ACMES team

Samovar lab

Hierarchical Trace Format: A scalable trace format for Exascale computing

Team work: Catherine Guelque presented "Hierarchical Trace Format: A scalable trace format for Exascale computing" at 1C27 the 17/11/2023 at 11h00.

Abstract

The field of High-Performance Computing (HPC) is a rapidly evolving domain. The emergence of new paradigms, such as the use of accelerators (GPUs) or task-based computing (StarPU), requires adjustments to existing tools. Furthermore, the advent of exaflop-capable computing facilities, which are clusters capable of performing more than a billion billion floating-point calculations per second, may render certain tools obsolete.
 
One such type of tool are traces, records of program executions, which allow for post-mortem analysis of these executions and are quite valuable for enhancing the scalability of applications.
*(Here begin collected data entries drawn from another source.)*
DFT results

Mg3SbAs (space group C2/m) | PBEsol | calculated density 3.807 g/cm³ | average distance from each atom to its closest neighbor 2.717 Å | unit-cell parameter a 15.74 Å | length of lattice vector b 4.446 Å | cell length c 7.609 Å | β angle of the conventional unit cell 117.9 deg
3C-SiC (space group F-43m) | PBEsol | calculated density 3.215 g/cm³ | average distance from each atom to its closest neighbor 1.888 Å | unit-cell parameter a 4.359 Å | minimum Si–neighbor distance d_min 1.888 Å; vs experiment: density 3.2 g/cm³ (β, powder), a = 4.35 Å (fcc)
GaYN2 (space group P-4m2) | PBEsol | calculated density 5.367 g/cm³ | average distance from each atom to its closest neighbor 2.064 Å | unit-cell parameter a 3.457 Å | cell length c 4.833 Å | average Y-site bond length (4 nearest neighbors) 2.212 Å
TaTiC2 (space group P4/nmm), 2 + 2 superlattice | PBEsol | calculated density 10.02 g/cm³ | average distance from each atom to its closest neighbor 2.136 Å | unit-cell parameter a 3.097 Å | cell length c 8.743 Å | mean nearest-neighbour (NN) distance of tantalum for a coordination number of 6 2.196 Å | mean nearest-neighbour (NN) distance of titanium for a coordination number of 6 2.181 Å
fluorite-type LaH2 (space group Fm-3m), +0.5% biaxial strain in the (001) plane | PBEsol | calculated density 5.321 g/cm³ | average distance from each atom to its closest neighbor 2.426 Å | shortest La–X distance (X in the first shell) 2.426 Å | longest center-to-vertex distance in the La coordination polyhedron 2.426 Å | strain perpendicular to the (001) plane -0.571 %; vs experiment: unstrained LaH2 (fcc, Fm-3m): density 5.14 g/cm³
trigonal Ca3CdHg2 (space group P-3m1) | PBEsol | calculated density 6.724 g/cm³ | average distance from each atom to its closest neighbor 3.204 Å | unit-cell parameter a 5.284 Å | cell length c 6.474 Å | mean nearest-neighbour (NN) distance of mercury for a coordination number of 8 3.230 Å | mean nearest-neighbour (NN) distance of cadmium for a coordination number of 8 3.251 Å
LuRu2Si2 (space group I4/mmm) | PBEsol | calculated density 9.057 g/cm³ | average distance from each atom to its closest neighbor 2.503 Å | unit-cell parameter a 4.112 Å | cell length c 9.395 Å | average Lu-site bond length (18 nearest neighbors) 3.175 Å; vs experiment: a = 4.131, c = 9.411 Å (diffraction)
zinc-blende gallium mononitride | PBEsol | calculated density 6.116 g/cm³ | average distance from each atom to its closest neighbor 1.947 Å | unit-cell parameter a 4.497 Å | average N-site bond length (4 nearest neighbors) 1.947 Å; vs experiment: density 6.095 g/cm³ (zincblende), a = 4.53 Å (zincblende)
tetragonal InAl2P2N (space group I-4m2) | PBEsol | calculated density 3.842 g/cm³ | average distance from each atom to its closest neighbor 2.201 Å | unit-cell parameter a 3.746 Å | cell length c 15.08 Å | average N-site bond length (4 nearest neighbors) 2.027 Å
tetragonal PbTiSe3 (space group P4mm) | r2SCAN | calculated density 5.733 g/cm³ | average distance from each atom to its closest neighbor 2.527 Å | unit-cell parameter a 4.897 Å | cell length c 5.941 Å | average distance from the Se site to its first coordination shell 2.510 Å
tetragonal InAl2P3 (space group I-4m2) | PBEsol | calculated density 3.296 g/cm³ | average distance from each atom to its closest neighbor 2.401 Å | unit-cell parameter a 3.963 Å | cell length c 16.79 Å | average P-site bond length (4 nearest neighbors) 2.427 Å
Tl2Bi2TeSe3 (space group Cm) | PBEsol | calculated density 8.250 g/cm³ | average distance from each atom to its closest neighbor 3.019 Å | unit-cell parameter a 15.17 Å | length of lattice vector b 4.305 Å | cell length c 7.442 Å | β angle of the conventional unit cell 99.24 deg
AlGaN2 (space group I-42d) | PBEsol | calculated density 4.744 g/cm³ | average distance from each atom to its closest neighbor 1.906 Å | unit-cell parameter a 4.434 Å | cell length c 8.883 Å | average Al-site bond length (4 nearest neighbors) 1.891 Å
cubic HfNb3C4 (space group Pm-3m) | PBEsol | calculated density 9.312 g/cm³ | average distance from each atom to its closest neighbor 2.242 Å | unit-cell parameter a 4.483 Å | mean nearest-neighbour (NN) distance of hafnium for a coordination number of 6 2.242 Å | mean nearest-neighbour (NN) distance of niobium for a coordination number of 6 2.242 Å
rhombohedral LiCoSe2 (space group R-3m) | PBEsol | calculated density 5.675 g/cm³ | average distance from each atom to its closest neighbor 2.465 Å | unit-cell parameter a 3.548 Å | cell length c 18.02 Å | average Se-site bond length (6 nearest neighbors) 2.551 Å
hexagonal PtAl3 (space group P-6m2) | PBEsol | calculated density 7.332 g/cm³ | average distance from each atom to its closest neighbor 2.653 Å | unit-cell parameter a 2.919 Å | cell length c 8.470 Å | average Pt-site bond length (12 nearest neighbors) 2.759 Å
antifluorite dimagnesium silicide, -1.6% biaxial strain in the (001) plane | PBEsol | calculated density 2.070 g/cm³ | average distance from each atom to its closest neighbor 2.714 Å | shortest Si–X distance (X in the first shell) 2.714 Å | longest center-to-vertex distance in the Si coordination polyhedron 2.714 Å | strain perpendicular to the (001) plane 0.690 %; vs experiment: unstrained Mg2Si (Fm-3m): density 1.99 g/cm³ (300 K)
orthorhombic TaWAl6 (space group Cmmm) | PBEsol | calculated density 7.187 g/cm³ | average distance from each atom to its closest neighbor 2.693 Å | unit-cell parameter a 5.388 Å | length of lattice vector b 8.375 Å | cell length c 5.394 Å | average Ta-site bond length (12 nearest neighbors) 2.787 Å
Ti2NbAl5 (space group P4/mmm) | PBEsol | calculated density 4.265 g/cm³ | average distance from each atom to its closest neighbor 2.763 Å | unit-cell parameter a 3.908 Å | cell length c 8.249 Å | average Nb-site bond length (12 nearest neighbors) 2.811 Å
alpha-elemental tin (space group Fd-3m), -1.6% uniaxial strain along [110] | r2SCAN | calculated density 5.611 g/cm³ | average distance from each atom to its closest neighbor 2.831 Å | shortest Sn–X distance (X in the first shell) 2.831 Å | longest center-to-vertex distance in the Sn coordination polyhedron 2.842 Å | average Poisson strain 0.403 %; vs experiment: unstrained Sn (α (gray tin, diamond cubic), Fd-3m): density 5.77 g/cm³
antifluorite disodium telluride, -0.8% biaxial strain in the (001) plane | PBEsol | calculated density 3.071 g/cm³ | average distance from each atom to its closest neighbor 3.124 Å | shortest Te–X distance (X in the first shell) 3.124 Å | longest center-to-vertex distance in the Te coordination polyhedron 3.124 Å | strain perpendicular to the (001) plane 0.626 %; vs experiment: unstrained Na2Te (Fm-3m): density 2.9 g/cm³
hexagonal magnesium diboride | PBEsol | calculated density 2.681 g/cm³ | average distance from each atom to its closest neighbor 2.008 Å | unit-cell parameter a 3.061 Å | cell length c 3.506 Å | average Mg-site bond length (12 nearest neighbors) 2.489 Å; vs experiment: density 2.62 g/cm³ (theoretical (X-ray) density), a = 3.086, c = 3.522 Å (hexagonal)
orthorhombic ZrTaSi (space group Ima2) | PBEsol | calculated density 9.673 g/cm³ | average distance from each atom to its closest neighbor 2.653 Å | unit-cell parameter a 5.149 Å | length of lattice vector b 6.330 Å | cell length c 6.325 Å | average Zr-site bond length (15 nearest neighbors) 3.089 Å
hcp elemental cadmium | PBEsol (remark: doubtful: the k-mesh, or the interpolation on it, may be too coarse) | calculated density 8.985 g/cm³ | average distance from each atom to its closest neighbor 3.012 Å | unit-cell parameter a 3.012 Å | cell length c 5.288 Å | average Cd-site bond length (12 nearest neighbors) 3.088 Å; vs experiment: density 8.65 g/cm³ (distorted hexagonal), a = 2.98, c = 5.62 Å (hexagonal)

However, most of the existing trace tools are not suited for these new paradigms and are not scalable enough for use in exascale computing.
 
We thus propose a new trace format that offers strong scalability, incorporates advanced encoding and compression systems, and delivers performance comparable to other recent tools, such a Pilgrim. This new tool, called Hierarchical Trace Format (HTF), also provides sophisticated and easy-to-use analyses that facilitate exascale scalability and optimization.